In its 2012 Margin Survey, ISDA reveals that the 14 largest dealers - which were asked to indicate their levels of collateralisation with central counterparties - delivered as much as $50bn (€37.8bn) of collateral as margin in central counterparties.

Out of the $50bn, $49.6bn was delivered in the dealers' executing broker capacity and $0.7bn in their clearing member capacity, according to ISDA.

The survey also showed that market participants continue to expand their use of collateral to mitigate OTC derivatives credit exposures.

Among the dealers surveyed, 84% said all of their transactions were now executed with the support of a collateral agreement, up from 80% in 2011.

According to ISDA, 96% of all trades executed in the credit derivatives markets are now subject to collateral arrangements. 

Robert Pickel, ISDA chief executive, said: "As the survey clearly demonstrates, collateralisation remains among the most widely used methods to mitigate counterparty credit risk in the OTC derivatives market, and market participants have increased their reliance on collateralisation over the years. 

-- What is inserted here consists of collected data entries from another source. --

First-principles data

We ran PBEsol on HSE06 geometries on a substitutional Mn impurity at the Ga site (Mn_{Ga}) in GaN (gallium nitride) (charge +2, spin 1, about C3v symmetry, nucleus: Ga with 4 N at 1.94 to 1.96 Å, 5.53 Å from the atom with the most spin, mean of 6 alike) (remark: the isotropic part lacks core polarization) and found that its ⁶⁹Ga isotropic hyperfine coupling is 0.93 MHz and its anisotropic part (A∥ − a_iso)/2 of the ⁶⁹Ga hyperfine interaction is 0.21 MHz.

Simulation summary

r²SCAN+rVV10 predicts that tetrakis(ethylmethylamido)hafnium adsorbed on a full inhibitor layer of butylphosphonic acid (bound by BuPO3H2 → PC4H10O3* + ½ H2; 5.4 per nm²) on clean Cu(111) (cell footprint 1.48 nm²) has a minimum N(molecule)–H(inhibitor) distance of 2.63 angstrom, a precursor Hf height above the top non-hydrogen atom of the undisturbed layer of 4.4 angstrom and a net Bader charge of the adsorbed molecule of 0.01 e.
Calculated properties

Crystal & Space group & Theory & Remark & Formation energy [eV per atom] \\
\hline
Au$_2$O$_8$Sr$_5$ & I4/mmm & DFT (r2SCAN) & doubtful: two programs disagree under PBEsol & -2.23 \\
ordered Rb$_{0.2}$Na$_{0.8}$I & C2/m & DFT (r2SCAN) & - & -1.63 \\
Au$_6$Co$_2$Ga$_6$Ni & R3 & DFT (PBEsol) & - & -0.11 \\
ordered MgSn$_{0.5}$Si$_{0.5}$P$_2$ & I-4 & r²SCAN+rVV10 & - & -0.46 \\
ordered Zn$_{0.1}$Cd$_{0.1}$Hg$_{0.8}$S$_{0.4}$Se$_{0.6}$ & C222 & DFT-LDA & doubtful: it includes the strain energy of another functional's geometry & -0.35 \\
ScInAlN3 & C2/c & DFT (PBEsol) & - & -0.95 \\
ZrTa2WC4 & R3m & MACE-MPA-0 (machine-learned potential) & - & -0.53 \\
Ag2AlF5 & Immm & hybrid DFT (HSE06) & - & -2.45 \\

Compound; Symmetry; System; Theory; Remark; Result
hexagonal ZrRhGa; P-62m, #189; -; DFT (PBEsol); doubtful: the cell's symmetry or starting geometry may have kept it from a lower structure; DOS within ~0.4 eV of E_F 0.577 states/eV per atom
tetragonal Ba2Bi (100) surface; I4/mmm, #139; t_film = 5.2 Å; WC; doubtful: the gap is so narrow that the bands may be crossed or inverted; computed band-gap energy 0.11 eV
RbCdZrF7; Cmcm; Bi substituting for Cd, 1 in 4; hybrid DFT (HSE06); -; "computed width of the largest electronic gap close to E_F 4.351 eV; computed HOMO-LUMO energy gap ΔE_HL 2.127 eV; total magnetization of the cell 1 Bohr magnetons; largest single-site spin moment (m_max) 0.246 Bohr magnetons"
rhombohedral PtCu6; R-3, #148; -; DFT (r2SCAN); -; DOS within ~0.2 eV of E_F 0.295 states/eV per atom
monoclinic Mg4In4Ga; Cm, #8; -; DFT (r2SCAN); -; "mass density 5.122 g/cm^3; average nearest-neighbor distance 3.033 Å; lattice parameter along the a axis 13.69 Å; cell length b 4.322 Å; c 9.309 Å; β angle of the conventional unit cell 132.5 deg"
chalcopyrite copper aluminum disulfide; I-42d, #122; Mo_Al, substituted fraction x = 1/8; r2SCAN+rVV10; -; "total magnetization of the cell 1 Bohr magnetons; largest single-site spin moment (m_max) 0.664 Bohr magnetons"
tetragonal Pt2Ge; I4/mmm, #139; -; DFT (r2SCAN); -; "lattice parameter along the a axis 3.970 Å; c 6.323 Å"
monoclinic Ti6N5 (110) surface; C2/m, #12; t_film = 12.8 Å; DFT (r2SCAN); -; surface energy per unit area 2.65 J/m²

r²SCAN+rVV10 run on NiAs-type titanium arsenide finished: average volume per atom = 17 A^3/atom
r²SCAN0 run on Ba24TiSi7O40 [I-4m2] finished: average volume per atom = 17 A^3/atom
r²SCAN+rVV10 run on RuHg7As16 [No. 1] finished: average volume per atom = 24 A^3/atom
r²SCAN run on Tb3Ni2B2N3 [I4/mmm] finished: average volume per atom = 12 A^3/atom
r²SCAN run on Ni3InGa2 [P6/mmm] finished: average volume per atom = 15 A^3/atom
r²SCAN+U run on Gd7InV8F48 [No. 225] finished: average volume per atom = 18 A^3/atom
r²SCAN run on Ga2S3 (gallium(III) sulfide) [No. 15] finished: average volume per atom = 19 A^3/atom; vs experimental value: Ga2S3 (Cc): volume = 21.34 Å³/atom (294 K, diffraction)
HSE run on spinel MgRh2O4 [Fd-3m] finished: average volume per atom = 11 A^3/atom; vs experimental value: volume = 11.08 Å³/atom (diffraction)
r²SCAN run on LuBi15Zr16O56 [No. 166] finished: average volume per atom = 14 A^3/atom
r²SCAN run on YCr2Al20 [No. 227] finished: average volume per atom = 16 A^3/atom
r²SCAN+rVV10 run on Sr2Zn3Ge [No. 25] finished: average volume per atom = 25 A^3/atom
r²SCAN run on Ti4GaSi7 [No. 119] finished: average volume per atom = 14 A^3/atom
r²SCAN run on AgCrHfS4 [No. 74] finished: average volume per atom = 20 A^3/atom
r²SCAN run on RbSr2BiO5 [No. 62] finished: average volume per atom = 18 A^3/atom
r²SCAN run on CeMgRu [C2/m] finished: average volume per atom = 22 A^3/atom
HSE run on BeAl2O4 (beryllium aluminate) [No. 62] finished: average volume per atom = 8 A^3/atom; vs experimental value: volume = 8.14 Å³/atom (diffraction)
r²SCAN run on CoNi8Sn2S2 [No. 119] finished: average volume per atom = 13 A^3/atom
r²SCAN run on Mn11Si8 [Pnma] finished: average volume per atom = 12 A^3/atom
r²SCAN run on Hf2Zr2C3 [No. 123] finished: average volume per atom = 14 A^3/atom
r²SCAN run on Ta2CF2 [P-3m1] finished: average volume per atom = 13 A^3/atom
rev-vdW-DF2 run on NdTe3 (neodymium tritelluride) [No. 63] finished: average volume per atom = 31 A^3/atom; vs experimental value: NdTe3 (Ama2): volume = 30.64 Å³/atom (diffraction)
r²SCAN run on NaCl-type rhodium monohydride finished: average volume per atom = 8 A^3/atom
rev-vdW-DF2 run on Ge2Te3 [No. 166] finished: average volume per atom = 27 A^3/atom
HSE06+D3 run on Cd2SbBr [No. 122] finished: average volume per atom = 33 A^3/atom
r²SCAN run on Ti2Pd3 [Cmcm] finished: average volume per atom = 15 A^3/atom; vs experimental value: volume = 15.33 Å³/atom (diffraction)
r²SCAN+rVV10 run on Bi24VSb7Te48 [No. 1] finished: average volume per atom = 36 A^3/atom
r²SCAN run on Ni24Ge8C [Pm-3m], no spin finished: average volume per atom = 11 A^3/atom
r²SCAN+U run on Ti2VO5 [No. 9] finished: average volume per atom = 11 A^3/atom
r²SCAN+rVV10 run on MgAsSe3 [No. 12] finished: average volume per atom = 25 A^3/atom
r²SCAN run on Li3Pt3As2 [No. 199] finished: average volume per atom = 23 A^3/atom
r²SCAN run on wurtzite-stannite Cu2ZnGeS4 [Pmn21] finished: average volume per atom = 19 A^3/atom
GGA-PBEsol run on Ta63NbN64 [No. 225] finished: average volume per atom = 10 A^3/atom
Simulation summary

According to r2SCAN meta-GGA, Ti2NiAu in P4mm has a volume of 15.1 Å3/atom.
At the GFN1-xTB (tight binding) level, 6H-SiC in P63mc (-1% biaxial strain in the (10-10) plane) shows a volume of 11.1 Å3/atom. Experiment gives unstrained SiC (6-layer polytype, P63mc) a volume of 10.36 Å³/atom (diffraction).
According to DFT (PBEsol), orthorhombic YbAg₂Si₂ in Fmmm has a volume of 18.0 Å3/atom.
According to r2SCAN meta-GGA, orthorhombic Si₂CSn in Fmm2 (-3% biaxial strain in the (010) plane) has a volume of 17.9 Å3/atom.
According to DFT-LDA, ScPd2Ag in P4/mmm has a volume of 15.3 Å3/atom.
At the r2SCAN meta-GGA level, fergusonite LaNbO4 in C2/c (+0.8% uniaxial strain along [001]) shows a volume of 14.0 Å3/atom. Experiment gives unstrained LaNbO4 (C2/c) a volume of 13.95 Å³/atom (diffraction).
At the DFT (PBEsol) level, Rb2PdO2 in Immm shows a volume of 17.5 Å3/atom.
At the rev-vdW-DF2 level, hexagonal germanium(IV) sulfide in P6₃/mmc shows a volume of 18.6 Å3/atom. In experiments on GeS2 (I-42d), the volume is 22.88 Å³/atom (diffraction).
At the HSE06 hybrid DFT level, cubic TiTaNbIr in F4̄3m shows a volume of 16.0 Å3/atom.
At the DFT (PBEsol) level, Co4HfTiSi4 in Cmmm shows a volume of 12.7 Å3/atom.
According to r2SCAN meta-GGA, orthorhombic ordered Sn₀.₁₂₅Ge₀.₂₅Si₀.₆₂₅ in Pmm2 has a volume of 22.4 Å3/atom.
According to PET-OMAD-S (machine-learned potential), monoclinic CaCd₂C₃N₆ in C2/m has a volume of 13.4 Å3/atom.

"In an evolving regulatory environment that seeks to reduce the counterparty risk associated with derivatives, the continued use of bilateral collateralisation has - in the same way as clearing - an important role to play in risk mitigation."

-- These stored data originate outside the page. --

Calculated properties

At the SCAN+rVV10 level, Sn₇Si (I4̄2m) shows a mean atomic volume of 25.9 Å3/atom.
At the HSE level, Ti₄Te₃Se (C2) shows a mean atomic volume of 19.7 Å3/atom.
At the DFT-LDA level, CoAsO₄ (C2/m) (P = 6 GPa) shows a mean atomic volume of 9.1 Å3/atom.
According to GGA-PBEsol, K₃TeH (Pm3̄m) has a mean atomic volume of 29.6 Å3/atom.
According to SevenNet-l3i5 (machine-learned potential), MoV₂TaO₆ (R3) (P = 2.5 GPa) has a mean atomic volume of 11.8 Å3/atom.
At the PET-OMAD-S+D3(BJ) (machine-learned potential) level, Zn₃Mg₂O₅ (I4/mmm) (under biaxial strain of +3% in the (001) plane) shows a mean atomic volume of 9.7 Å3/atom.
According to HSE, AuAg4Sn (C2/m) has a mean atomic volume of 18.6 Å3/atom.
At the SCAN+rVV10 level, Mg3ZnO4 (Pmmm) (at 12 GPa) shows a mean atomic volume of 8.7 Å3/atom.
At the PET-OMAD-S (machine-learned potential) level, Al₂CuW (P4/mmm) shows a mean atomic volume of 13.8 Å3/atom.
According to r2SCAN+D3(BJ)+SOC, PdCuIn2 (P-3m1) has a mean atomic volume of 19.1 Å3/atom.
According to r2SCAN-L, HfK₂TeO₆ (Fm3̄m) has a mean atomic volume of 12.9 Å3/atom.
According to SCAN, Ir₂HfSc₂ (P3̄m1) has a mean atomic volume of 19.2 Å3/atom.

Simulation summary

Compound & Space group & System & Method & Result \\
\hline
Li$_{7}$Lu$_{2}$Ir$_{3}$ & P4/mmm & wavelength: 633, thickness: 10 & DFT (PBEsol) & mean absorption cross section per unit volume of a small sphere in water at wavelengths from 400 to 700 nm 34.4 μm² per μm³; mean absorption cross section per unit volume of a small sphere in water at wavelengths from 700 to 1350 nm 5.3 μm² per μm³; imaginary part of the interband dielectric function averaged over 800–2500 nm 31.6 \\
ScIr$_{2}$Al & Fm$\bar{3}$m & wavelength: 633, thickness: 10 & DFT (PBEsol) & mean absorption cross section per unit volume of a small sphere in water at wavelengths from 400 to 700 nm 15.8 μm² per μm³; mean absorption cross section per unit volume of a small sphere in water at wavelengths from 700 to 1350 nm 3.2 μm² per μm³; imaginary part of the interband dielectric function averaged over 800–2500 nm 44.6 \\
Ca$_{2}$As & I4/mmm & - & r2SCAN meta-GGA & mean absorption cross section per unit volume of a small sphere in water at wavelengths from 400 to 700 nm 5.7 μm² per μm³ \\
lithium ruthenate & C2/m & - & r2SCAN meta-GGA & mean absorption cross section per unit volume of a small sphere in water at wavelengths from 400 to 700 nm 1.3 μm² per μm³ \\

When Ca-doped polar orthorhombic ZrO2 (Pca2₁) with Ca on 3.12% of cation sites and charge-compensating vacancies on 1.56% of O sites (film orientation (001), biaxial strain -3%, one Zr31CaO63 SQS, switching path: uniform, polar ↔ spacer layer swap) is calculated with DFT-PBEsol (remark: the same calculation in r2SCAN+rVV10 missed its lab check; real films switch at far lower fields), the intrinsic coercive field for forward switching, from the steepest slope of the energy path is 10.3 MV/cm and the E_c (intrinsic, max. path slope, backward) is 7.2 MV/cm.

DFT results

Within r2SCAN, Sn2ZrPb3O9 (space group Pmm2, No. 25) (remark: without LO-TO splitting) is found to have a highest Γ-point phonon frequency of 726 cm^-1.
Within PBE+D3, SiO2 (space group P41212, No. 92) (at a pressure of 6 GPa) is found to have a cell volume per atom of 12 Å³ per atom. Experiment gives SiO2 (P3221) at ambient pressure a volume of 12.56 Å³/atom (diffraction).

Under both the European Market Infrastructure Regulation (EMIR) Directive introduced by Brussels and the Dodd-Frank rules implemented in the US, market participants - including pension funds - will be required to centrally clear their OTC derivatives trades and post initial margins on top of variation margins to limit any potential residual counterparty credit risk.

However, the two regulations differ slightly.

While the initial EMIR text said the clearing obligation should not apply to pension schemes until central counterparties developed a "suitable technical solution" for the transfer of non-cash collateral for variation margin, under the US directive, pension funds and banks that enter into a non-centrally cleared trade will have to post additional margin.
This gap between the US and the EU regulations could nonetheless be filled with the introduction of new measures by Brussels.

In a joint consultation paper, the European Securities and Markets Authority, the European Insurance and Occupational Pensions Authority and the European Banking Authority announced that they were considering a requirement to "exchange, post or collect" initial margins for bilateral over-the-counter derivative trades on top of the current variation margins generally used for such trades, requiring market participants to comply with the same conditions for bilateral trades as for centrally cleared deals.